Once designed the head was then ‘unfolded’ using Pepakura, a software program that digitally unfolds any 3D model to a 2D template, providing the appropriate flaps and folds to allow it to be stuck back together in the physical world.

This template data was then taken to Fred Aldous, a century-old arts and craft shop and Northern Quarter institution, where a laser-cutting machine was drafted in to apply the Pepakura design to 30 x A1 sheets of 300gsm white card. The laser cutter even managed to do the scoring along the fold lines.

Then the team at The Neighborhood, complete with 80 strangely cut pieces of card, started to assemble their creation, putting the head back together by hand. The whole process took about four days from start to finish and produced a 5ft tall physical model ready for video and animated footage to be projected straight on to. The space at Faulkner House, where the head was located, was an enclosed, blacked out room and the head was illuminated solely by the footage and animations which were light projected on to the head’s surface.
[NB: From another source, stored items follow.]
Task: estimate the MACE-MPA-0 (machine-learned potential) result for Hf2ZrC2N [P3m1].
Answer: bulk modulus 272 GPa

Q: What does DFT-r2SCAN give for the (110) face of Fe3Ni7 intermetallic [C2/m] (13.4 Å slab)?
A: The surface energy is 2.63 J/m2.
With DFT-r2SCAN, we obtain for LiLa3TiO7 [P21] a formation energy of -3.46 eV/atom.
Calculations on Li2MgCdHfO5 [C2] with DFT-HSE06 yield a calculated band-gap energy of 4.94 eV.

First-principles data

Within r²SCAN+rVV10, niobium triselenide in #11 is found to have a net moment of 0.00 μB/atom.

orthorhombic aluminum molybdate was studied in r2SCAN, where its net moment equals 0.00 μB/atom.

Calculated properties

r²SCAN+D4 predicts that PtBrCl (P21) has a formation energy of -0.43 eV per atom.
r²SCAN+rVV10 gives orthorhombic CsKBiAs (P212121) a formation energy of -0.53 eV per atom.
r²SCAN+rVV10 predicts that triclinic CsPdF5 (P-1) has a formation energy of -2.06 eV per atom.
r²SCAN predicts that cubic Tl3U4O12 (Im-3m) has a formation energy of -2.85 eV per atom.
HSEsol predicts that hexagonal KNa2Zn3Sb3 (P-62m) has a formation energy of -0.36 eV per atom.
r²SCAN predicts that hexagonal VMoB4 (P6/mmm) has a formation energy of -0.52 eV per atom.
r²SCAN+rVV10 predicts that YCuOSe (P4/mmm) has a formation energy of -2.18 eV per atom.
r²SCAN gives Ni2MnSi (Pmmn) a formation energy of -0.44 eV per atom.
r²SCAN+rVV10 predicts that rhombohedral Gd2Y3P4 (R-3m) has a formation energy of -1.63 eV per atom.
r²SCAN+rVV10 predicts that tetragonal ZrTiNbCu (P4/nmm) has a formation energy of -0.06 eV per atom.
r²SCANh gives hexagonal NaSrP (P-62m) a formation energy of -1.00 eV per atom.
r²SCAN+rVV10 gives orthorhombic KCdCl3 (Pnma) a formation energy of -1.82 eV per atom. In the lab, KCdCl3 (Pnma) shows a formation enthalpy of -844.7 kJ/mol (298 K, quoted from Glushko's handbook).
r²SCAN gives orthorhombic HfTaB4 (Immm) a formation energy of -0.88 eV per atom.
r²SCAN+rVV10 gives trigonal Ag9Te (P3) (no spin) a formation energy of 0.01 eV per atom.
r²SCAN predicts that rhombohedral Ba2MgMoO6 (R-3m) has a formation energy of -2.85 eV per atom.
r²SCAN+rVV10 gives tetragonal NaFeSb (P4/nmm) a formation energy of -0.20 eV per atom.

* hexagonal Eu₃N₂Cl (space group P6₃/mmc): DFT-r2SCAN N magnetic moment -0.24 μ_B
* Cu2Cr3HfS8 (space group Pmna): DFT-r2SCAN Cu magnetic moment -0.13 μ_B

Simulation summary

formula; space group; case; method; volume [Å³/atom]; observed
GeS; #160; -0.75% biaxial strain in the (0001) plane; AM05; 19.7; unstrained GeS (Pnma): volume = 20.48 Å³/atom (diffraction)
SiGe; I-4m2; +3% uniaxial strain along [110]; GFN1-xTB (tight binding); 23.3; -
TiVO4; Pnc2; -1% uniaxial strain along [001]; GGA-PBEsol; 9.8; -
ordered InCl0.75Br0.25; #123; at 3 GPa; optB88-vdW; 26.1; -
hexagonal close-packed Lu; -; -; GGA-PBE; 29.1; volume = 29.50 Å³/atom (diffraction)
LiLaSb2; P4/nmm; -0.75% biaxial strain in the (001) plane; PET-MAD-S 1.6 (machine-learned potential); 26.6; -
MnNi3Cr8O16; #25; -; PBE+U; 10.9; -
Hf3Ta2WN6; P-6; +1.2% uniaxial strain along [1-100]; GGA-PBE; 12.0; -
Ba2SrTi3O9; #99; +2.4% biaxial strain in the (001) plane; rigid-ion Morse (force field); 12.9; -
Ge2SeTe; R-3m; -; GGA-PBE; 25.1; -
B1 ScN; -; -; r²SCAN; 11.5; volume = 11.39 Å³/atom (diffraction)
TlTi5S8; C2/m; +1.2% biaxial strain in the (001) plane; r²SCAN; 19.0; -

First-principles data

- InGaZnO₄ (amorphous, low density, 5.53 g/cm³), O atom (bonded to 3 In and 1 Zn; 2.91 Å from the defect) at an O vacancy holding one H (charge -1; as H on metal; the missing O was bonded to 3 In and 1 Ga; nearest metals Zn at 1.4 Å, In at 1.8 Å, In at 2.3 Å, Ga at 3.0 Å and Ga at 3.5 Å): r2SCAN (remark: not checked against measurements; a learned potential made the glass; metals trap two of the electrons, and in HSE06 such forms are almost never as stable as charge +1; includes a lasting rearrangement of the glass; without the cell's charged background, about 0.2 eV higher per unit of positive charge; with the core hole its sign may differ) initial-state O 1s binding-energy shift (relative to its element's mean in the defect-free film) 0.23 eV, initial-state O 1s binding-energy shift (relative to the same atom without the defect) 0.26 eV
- amorphous oxide with a metal composition of In:Ga:Zn = 3:2:1, O atom (bonded to 4 In; 3.26 Å from the defect) at interstitial H (charge -1; as H on metal; nearest metals In at 1.7 Å, Zn at 2.8 Å, In at 3.1 Å, Ga at 3.2 Å and Ga at 3.2 Å): r2SCAN (remark: not checked against measurements; a learned potential made the glass; usually not the lowest form at this charge; without the cell's charged background, about 0.2 eV higher per unit of positive charge; with the core hole its sign may differ) initial-state O 1s binding-energy shift (relative to its element's mean in the defect-free film) -0.42 eV, initial-state O 1s binding-energy shift (relative to the same atom without the defect) -0.12 eV
- amorphous oxide with a metal composition of In:Ga:Zn = 2:1:1, O atom (bonded to 3 In and 1 Ga; 2.46 Å from the defect) at interstitial H (charge +1; as a hydroxyl; nearest metals Zn at 2.4 Å, Ga at 2.5 Å, In at 2.6 Å, In at 2.7 Å and In at 2.7 Å): r2SCAN (remark: not checked against measurements; a learned potential made the glass; without the cell's charged background, about 0.2 eV higher per unit of positive charge; with the core hole its sign may differ) initial-state O 1s binding-energy shift (relative to its element's mean in the defect-free film) -0.03 eV, initial-state O 1s binding-energy shift (relative to the same atom without the defect) 0.16 eV
- amorphous In-Ga oxide (In:Ga = 3:1), O atom (bonded to 2 In and 1 Ga; 2.89 Å from the defect) at an O vacancy holding two H (charge +2; as one H on metal and a hydroxyl; the missing O was bonded to 1 In and 2 Ga; nearest metals In at 1.8 Å, Ga at 1.8 Å, Ga at 2.7 Å, Ga at 2.9 Å and Ga at 3.5 Å): r2SCAN (remark: not checked against measurements; a learned potential made the glass; without the cell's charged background, about 0.2 eV higher per unit of positive charge; with the core hole its sign may differ) initial-state O 1s binding-energy shift (relative to its element's mean in the defect-free film) -0.20 eV, initial-state O 1s binding-energy shift (relative to the same atom without the defect) 0.07 eV
- In-Zn-O in the amorphous phase (In:Zn at. ratio 1:3), O atom (bonded to 2 In and 2 Zn; 3.77 Å from the defect) at interstitial H (charge +1; as a hydroxyl; nearest metals Zn at 2.4 Å, Zn at 2.4 Å, Zn at 2.4 Å, In at 2.5 Å and In at 2.7 Å): r2SCAN (remark: not checked against measurements; a learned potential made the glass; without the cell's charged background, about 0.2 eV higher per unit of positive charge; with the core hole its sign may differ) initial-state O 1s binding-energy shift (relative to its element's mean in the defect-free film) 0.06 eV, initial-state O 1s binding-energy shift (relative to the same atom without the defect) 0.08 eV
- amorphous In-Ga-Zn oxide (In:Ga:Zn = 2:2:1), O atom (bonded to 2 In, 1 Ga and 1 Zn; to 1 In, 1 Ga and 2 Zn without the defect; 3.22 Å from the defect) at interstitial H (charge +1; as a hydroxyl; nearest metals In at 2.5 Å, In at 2.7 Å, In at 2.7 Å, In at 2.7 Å and Zn at 2.7 Å): r2SCAN (remark: not checked against measurements; a learned potential made the glass; includes a lasting rearrangement of the glass; without the cell's charged background, about 0.2 eV higher per unit of positive charge; with the core hole its sign may differ) initial-state O 1s binding-energy shift (relative to its element's mean in the defect-free film) -0.51 eV, initial-state O 1s binding-energy shift (relative to the same atom without the defect) -0.39 eV
- amorphous oxide with a metal composition of In:Ga:Zn = 2:1:2, O atom (bonded to 3 In and 1 Ga; 2.99 Å from the defect) at an O vacancy holding one H (charge -1; as H on metal; the missing O was bonded to 1 In, 1 Ga and 1 Zn; nearest metals Ga at 1.9 Å, Zn at 1.9 Å, In at 2.2 Å, In at 3.5 Å and Ga at 3.5 Å): r2SCAN (remark: not checked against measurements; a learned potential made the glass; it may ionize in a larger cell; metals trap two of the electrons, and in HSE06 such forms are almost never as stable as charge +1; without the cell's charged background, about 0.2 eV higher per unit of positive charge; with the core hole its sign may differ) initial-state O 1s binding-energy shift (relative to its element's mean in the defect-free film) -0.14 eV, initial-state O 1s binding-energy shift (relative to the same atom without the defect) -0.31 eV
- amorphous In-Ga-Zn oxide (In:Ga:Zn = 1:1:2), O atom (bonded to 2 In and 2 Zn; 3.36 Å from the defect) at an O vacancy holding one H (charge +1; as H on metal; the missing O was bonded to 1 Ga and 2 Zn; nearest metals Ga at 1.8 Å, Zn at 2.0 Å, Zn at 2.5 Å, Zn at 3.5 Å and Zn at 3.7 Å): r2SCAN (remark: not checked against measurements; a learned potential made the glass; without the cell's charged background, about 0.2 eV higher per unit of positive charge; with the core hole its sign may differ) initial-state O 1s binding-energy shift (relative to its element's mean in the defect-free film) -0.40 eV, initial-state O 1s binding-energy shift (relative to the same atom without the defect) 0.17 eV
- amorphous In-Ga-Zn oxide (In:Ga:Zn = 5:1:3), O atom (bonded to 2 In and 1 Zn; 3.49 Å from the defect) at an O vacancy holding two H (charge +2; as one H on metal and a hydroxyl; the missing O was bonded to 3 In and 1 Ga; nearest metals Ga at 1.8 Å, In at 2.3 Å, In at 2.3 Å, In at 2.3 Å and In at 3.5 Å): r2SCAN (remark: not checked against measurements; a learned potential made the glass; without the cell's charged background, about 0.2 eV higher per unit of positive charge; with the core hole its sign may differ) initial-state O 1s binding-energy shift (relative to its element's mean in the defect-free film) -0.12 eV, initial-state O 1s binding-energy shift (relative to the same atom without the defect) 0.17 eV
- In-Zn-O in the amorphous phase (In:Zn at. ratio 5:1), O atom (bonded to 1 In and 2 Zn; 3.45 Å from the defect) at an O vacancy holding one H (charge +1; as H on metal; the missing O was bonded to 1 In and 2 Zn; nearest metals In at 1.8 Å, Zn at 2.1 Å, Zn at 2.7 Å, In at 3.6 Å and In at 3.6 Å): r2SCAN (remark: not checked against measurements; a learned potential made the glass; without the cell's charged background, about 0.2 eV higher per unit of positive charge; with the core hole its sign may differ) initial-state O 1s binding-energy shift (relative to its element's mean in the defect-free film) -0.03 eV, initial-state O 1s binding-energy shift (relative to the same atom without the defect) 0.51 eV
- amorphous Ga-Zn oxide (Ga:Zn = 1:1), O atom (bonded to 1 Ga and 2 Zn; 2.53 Å from the defect) at interstitial H (charge -1; as H on metal; nearest metals Ga at 1.6 Å, Zn at 2.4 Å, Ga at 3.0 Å, Ga at 3.2 Å and Zn at 3.3 Å): r2SCAN (remark: not checked against measurements; a learned potential made the glass; usually not the lowest form at this charge; without the cell's charged background, about 0.2 eV higher per unit of positive charge; with the core hole its sign may differ) initial-state O 1s binding-energy shift (relative to its element's mean in the defect-free film) -0.83 eV, initial-state O 1s binding-energy shift (relative to the same atom without the defect) -0.11 eV
- amorphous oxide with a metal composition of In:Ga:Zn = 3:1:1, O atom (bonded to 3 In; 3.20 Å from the defect) at interstitial H (charge -1; as a hydroxyl; nearest metals Ga at 2.3 Å, In at 2.5 Å, In at 2.5 Å, In at 2.8 Å and Ga at 2.9 Å): r2SCAN (remark: not checked against measurements; a learned potential made the glass; it may ionize in a larger cell; metals trap two of the electrons, and in HSE06 such forms are almost never as stable as charge +1; includes a lasting rearrangement of the glass; without the cell's charged background, about 0.2 eV higher per unit of positive charge; with the core hole its sign may differ) initial-state O 1s binding-energy shift (relative to its element's mean in the defect-free film) -0.29 eV, initial-state O 1s binding-energy shift (relative to the same atom without the defect) 0.12 eV
- In-Ga-O in the amorphous phase (In:Ga at. ratio 1:1), O atom (bonded to 3 In; 2.71 Å from the defect) at an O vacancy holding one H (charge -1; as H on metal; the missing O was bonded to 4 In; nearest metals In at 2.1 Å, In at 2.3 Å, In at 2.3 Å, In at 2.6 Å and Ga at 3.1 Å): r2SCAN (remark: not checked against measurements; a learned potential made the glass; it may ionize in a larger cell; metals trap two of the electrons, and in HSE06 such forms are almost never as stable as charge +1; without the cell's charged background, about 0.2 eV higher per unit of positive charge; with the core hole its sign may differ) initial-state O 1s binding-energy shift (relative to its element's mean in the defect-free film) -0.11 eV, initial-state O 1s binding-energy shift (relative to the same atom without the defect) 0.26 eV
- amorphous oxide with a metal composition of In:Ga:Zn = 1:3:6, O atom (bonded to 1 Ga and 3 Zn; to 1 Ga and 2 Zn without the defect; 3.56 Å from the defect) at an O vacancy holding two H (charge 0; as two H on metals; the missing O was bonded to 1 Ga and 3 Zn; nearest metals Zn at 2.0 Å, Zn at 2.1 Å, Ga at 2.6 Å, Zn at 2.8 Å and Zn at 3.3 Å): r2SCAN (remark: not checked against measurements; a learned potential made the glass; with the core hole its sign may differ) initial-state O 1s binding-energy shift (relative to its element's mean in the defect-free film) -0.14 eV, initial-state O 1s binding-energy shift (relative to the same atom without the defect) 0.02 eV
- amorphous oxide with a metal composition of In:Ga:Zn = 1:3:2, O atom (bonded to 1 In and 2 Ga; 1.85 Å from the defect) at interstitial H (charge -1; as a hydroxyl; nearest metals Zn at 2.3 Å, Ga at 2.4 Å, Ga at 2.4 Å, In at 2.8 Å and In at 3.2 Å): r2SCAN (remark: not checked against measurements; a learned potential made the glass; metals trap two of the electrons, and in HSE06 such forms are almost never as stable as charge +1; includes a lasting rearrangement of the glass; without the cell's charged background, about 0.2 eV higher per unit of positive charge; with the core hole its sign may differ) initial-state O 1s binding-energy shift (relative to its element's mean in the defect-free film) 0.36 eV, initial-state O 1s binding-energy shift (relative to the same atom without the defect) 0.30 eV
- Ga-Zn-O in the amorphous phase (Ga:Zn at. ratio 1:2), O atom (bonded to 2 Ga and 2 Zn; 3.71 Å from the defect) at an O vacancy (charge +2; the missing O was bonded to 1 Ga and 2 Zn; nearest metals Zn at 2.5 Å, Zn at 2.5 Å, Ga at 2.9 Å, Ga at 3.1 Å and Ga at 3.4 Å): r2SCAN (remark: not checked against measurements; a learned potential made the glass; includes a lasting rearrangement of the glass; without the cell's charged background, about 0.2 eV higher per unit of positive charge; with the core hole its sign may differ) initial-state O 1s binding-energy shift (relative to its element's mean in the defect-free film) 1.01 eV, initial-state O 1s binding-energy shift (relative to the same atom without the defect) 0.14 eV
Computed values

Compound & Space group & System & Functional & Remark & Result \\
\hline
Mo & Im-3m & Hf on Mo's site & r²SCAN + defect scattering theory & - & specific residual resistivity (dilute limit) 1.05 μΩ cm per at.% \\
the gas-phase protolysis TaCl5 + HI → TaCl4I + HCl & - & - & CCSD(T)//ωB97X-D3(BJ) & the same calculation in ωB97M-V missed its lab check on transition metals' reaction enthalpies & enthalpy change of the reaction at 298 K 8.1 kJ mol⁻¹ \\
(2×1) Si(100) with one fluorine atom chemisorbed on each atom of the surface dimers & - & etch step (*Si)2(*SiF)SiF + HF(g) → (*Si)2SiF2 + *SiHF (HF breaking the Si-Si dimer bond; biaxially strained by -2%), periodic slab with a lateral area of 1.14 nm² & transition-state theory on HSE06-D3(BJ)//r²SCAN+rVV10 & r2SCAN+rVV10 missed its lab check on barriers & log10 reaction rate (s⁻¹ per free site, from gas, 1 Torr, 25 °C) -18.8; log10 reaction rate (s⁻¹ per free site, from gas, 1 Torr, 250 °C) -9.5; log10 reaction rate (s⁻¹ per free site, from gas, 1 Torr, 600 °C) -4.5; log base 10 of the per-second reaction rate constant of the adsorbed species at 25 °C -13.7; log base 10 of the per-second reaction rate constant of the adsorbed species at 250 °C -2.5; log base 10 of the per-second reaction rate constant of the adsorbed species at 600 °C 3.4 \\
splitting of a free CH$_{2}$FO molecule into neutral HCOF and H fragments & - & parent molecule: fluoromethoxy radical & B2GP-PLYP-D3(BJ)//ωB97X-D3(BJ) & not checked against measurements & energy required to break the bond at T = 0 K 0.33 eV \\
bare monoclinic HfO$_{2}$(001) substrate & - & ordered monolayer of the thiol C8H18S (R-SH → RS* + H*, R = octyl, H* on a surface anion), 3.79 × 10¹⁴ molecules/cm², 1 per cell & rev-vdW-DF2 & this kind of calculation missed its lab check; such tilts were far too large & polar angle of the tail axis measured from the substrate normal 49 deg \\
cubic rocksalt (B1) GaN with 25% scandium substitution on the cation sublattice & - & σ = 0, single SQS configuration, Ga$_{36}$Sc$_{12}$N$_{48}$ & HSE06 on r²SCAN+rVV10 geometries & the same calculation in r2SCAN+rVV10 missed its lab check & E − E$_{wz}$ 502.0 meV per formula unit \\
4H-SiC(0001), with one H on each top Si atom & - & Ru atom (in H3O4Ru; bonded to 4 O, and to 2 Si and C of the surface) of reacted RuO4 (split into ORu (on C and Si) and 3 × OH (with H from the slab, on Si)), coverage 1.02 per nm² & HSE06 ΔSCF on r²SCAN+rVV10 geometries & not checked against measurements; other products may be lower; less sure for a transition metal in a compound & shift in Ru 3d5/2 core ionisation energy relative to ruthenium attached to 4 O in RuO$_{4}$ gas -10.31 eV \\
bare Ru(0001) & - & reaction RuO4 → RuO3* + O* at a full inhibitor layer of acetylacetone (enol) (bound by Hacac → C5H7O2* + ½ H2; 2.5 per nm²), 1.57 nm² cell, gas at 10 Pa & transition-state theory on rev-vdW-DF2//r²SCAN+rVV10 & not checked against measurements; the inhibitors move aside, over an unknown barrier; with estimated vibrations & log k$_{b}$ (base 10, backward reaction, s⁻¹) at 250 °C 2.4; log10 of the fraction of impinging molecules that react at 250 °C 0.0 \\
low-cristobalite SiO$_{2}$(101) (single-silanol coverage: 4.9 nm⁻²) & - & band of the bend of OH bonded to Si (the 3rd highest in wavenumber of 3 such; one mode per cell) at the reacting site after the step O-SiH2I* + H2O → O-SiH2(OH)* + HI (earlier: SiH2I2 binds at O-H and loses I as HI), lateral cell size 1.6 nm² & r²SCAN+rVV10 & not checked against measurements; the product may have lower forms & infrared intensity per cell for polarization perpendicular to the surface 20 km/mol \\
tungsten disilicide (WSi$_{2}$) & - & (3 3 -2) surface, C11b structure, unreconstructed, vicinal to (110), third lowest-energy edge termination in PBEsol at midway chemical potentials, whose least coordinated atom is W with 5 neighbours, with 1 fewer Si atom per period than the crystal and its terraces would have & GGA-PBEsol & not checked against measurements & γ$_{surf}$ (chemical potentials midway between the pure elements' limits) 3.06 J/m^2 \\
IGZO (InGaZnO$_{4}$) & P2/m & O$_\text{i}$–Mg$_\text{Zn}$, Ga and Zn ordered in rows, charge +1, spin 1/2, about Cs symmetry, nucleus: O with 1 O at 1.33 Å, 1 Mg at 2.12 Å and 1 In at 2.23 Å, part of the defect and with the most spin, mean of 2 alike & DD-PBE0 on HSE06 geometries & the sign means little, as η is near 1 & e²qQ/h for ¹⁷O 14.2 MHz \\
interstitial hydrogen in a stack of amorphous HfO$_{2}$ sandwiched between Pt(111) electrodes & - & located in the electrode at a distance of 3.0 Å from interface #1, areal concentration 9.9×10¹³ cm⁻² & HSE & one site in one model; run without spin; not checked against measurements & defect formation energy, E$_{F}$ set by the metal electrode, μ from the total energy of the H$_{2}$ molecule 0.18 eV \\
α-alumina & - & Zr$_\text{Al}$, charge -1, spin 1, about C3 symmetry, nucleus: Al with 6 O at 1.84 to 1.97 Å, 4.76 Å from the atom with the most spin, mean of 3 alike & DD-PBE0 on HSE06 geometries & the isotropic part lacks core polarization & isotropic component of the aluminum-27 hyperfine interaction 2.46 MHz; ²⁷Al anisotropic hyperfine constant b (A∥ = a + 2b) 0.25 MHz \\
clean (111) surface of copper & - & RuO4 adsorbed on a full inhibitor layer of butylamine (bound by BuNH2 → C4H10N* + ½ H2; 6.1 per nm²), lateral cell area: 1.48 nm² & transition-state theory on rev-vdW-DF2//r²SCAN+rVV10 & not checked against measurements; it binds more strongly between the inhibitors; the adsorbed precursor is ionized, so this holds only at about one per cell; with estimated vibrations & Arrhenius E$_{a}$ for molecular desorption at 250 °C 0.62 eV; log10(k$_{des}$/s⁻¹) for molecular desorption at 150 °C 8.0; log10(k$_{des}$/s⁻¹) for molecular desorption at 250 °C 9.4; log10(k$_{des}$/s⁻¹) for molecular desorption at 350 °C 10.4 \\
benzene adsorbed on bare β-Mo2N(001) & - & non-dissociative adsorption, θ = 0.69 nm⁻² & rev-vdW-DF2 & the same calculation in r2SCAN+rVV10 missed its lab check; the surface is metastable, as it has a lower form & electronic adsorption energy ΔE$_{ads}$, exothermic negative -2.40 eV \\
the gas-phase dissociation MoCl(NCMe)2⁻ (rearranged) → Mo(NCMe)2 + Cl⁻ & - & NCMe: acetonitrile & ωB97M-V//ωB97X-D3(BJ) & not checked against measurements; spin-contaminated & energy of dissociation at 0 K 2.75 eV \\
Zn(C$_{2}$H$_{2}$N$_{3}$)(H$_{2}$O)$_{5}$⁺ (aq) & - & octahedral, singlet, ligand bound by 1 ring N; ligand, in any protonation state: 1,2,4-triazole & ωB97M-V/SMD//B3LYP-D4 with no outer waters & - & Zn–N(ring) Wiberg bond index 0.20; lowest Zn–OH2 Wiberg bond index 0.09; largest Zn–water Wiberg bond order 0.11 \\
β-Si3N4(0001) with 6.0 NH2 and 6.0 NH per nm² & - & band of the antisymmetric N-H stretch of hydrogen-bonded NH2 bonded to N (mixed with the N-H stretch of NH bonded to Mo and N; one mode per cell) at the reacting site after the step N-MoF5* + N2H4 → N-MoF4(NHNH2)* + HF (earlier: MoF6 binds at N-H and loses F as HF; one surface proton had also moved), 1.5 nm² cell & GGA-PBEsol & not checked against measurements; the product may have lower forms; rough, from few k-points & IR band intensity per simulation cell (sum over both field directions parallel to the surface) 120 km/mol \\
interstitial-type H defect near the interface of a monoclinic HfO$_{2}$(001) layer on non-crystalline SiO$_{2}$ & - & on the a-SiO$_{2}$ side, 3.2 Å from interface 2, bonds: 1 O at charge +1, 1 Si at charge -1 & r²SCAN & one site in one model; a metastable level in HSE06; its depth differs with its charge; the same calculation in HSE06 missed its lab check & Fermi level above the monoclinic HfO$_{2}$ VBM at which charge states 0 and -1 have equal formation energy 2.56 eV \\
the gas-phase dissociative ionization e⁻ + AlMe2(OiPr) → AlMe2⁺ + OiPr + 2 e⁻ & - & - & B2GP-PLYP-D3(BJ)//ωB97X-D3(BJ) & not checked against measurements & thermochemical threshold at 0 K 11.21 eV \\
the reactant complex of the gas-phase protolysis NbBr5 + N2H4 → Nb(NH2NH)Br4 + HBr & - & singlet & ωB97X-D3(BJ) & - & r(H–Br) for the bond made in the reaction 2.67 Å; H-Br Mayer bond order (bond formed by the reaction) 0.03 \\
SiO2 on Si(001) under 1.5% biaxial tension & - & mean line of the regular Si atoms inside the amorphous SiO2 in a stack & r²SCAN ΔSCF on HSE06 geometries & one small model of the interface; includes this model's interface dipole & Si 2p CEBE (zero at E$_{V}$ of Si, scale calibrated to one measured line) 103.74 eV \\
Zr-Al compound ZrAl & Cmcm & Zr on Al's site paired with interstitial Al, lowest-energy structure identified & RPBE + dilute-defect thermodynamics with r²SCAN vibrations & not checked against measurements & log10 of the equilibrium defect concentration per lattice site at 400 °C in the stoichiometric crystal -23.4; log10 of the equilibrium defect concentration per lattice site at 400 °C with 0.2 at.% excess Al -26.4; log10 of the equilibrium defect concentration per lattice site at 400 °C with 0.2 at.% excess Zr -20.3 \\
InAs & F-43m & N on As's site at the antiphase boundary on (110), after sliding sideways from the ideal structure, charge 0 & r²SCAN & not checked against measurements; the reference site may not be converged & E$_{seg}$ at the site nearest the fault plane, negative for binding 0.253 eV; E$_{seg}$ at the most stable site near the fault, negative for binding -0.173 eV \\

This was achieved by using a simple setup of a single Epson consumer level HD projector. A multiple projector set up was originally considered, however, due to the single-viewing angle planned via the webcam, multiple projectors didn’t need to be installed.

The projection mapping and the interactive projection for the project was carried out in VVVV+ and a combination of a Logitech 920 Webcam and Wirecast were used to run the broadcasting online.

This project, with a fraction of the budget, created an artwork that was both engaging and inspiring, tiny in comparison to some of the bigger productions staged as part of this year’s Festival, but just as innovative.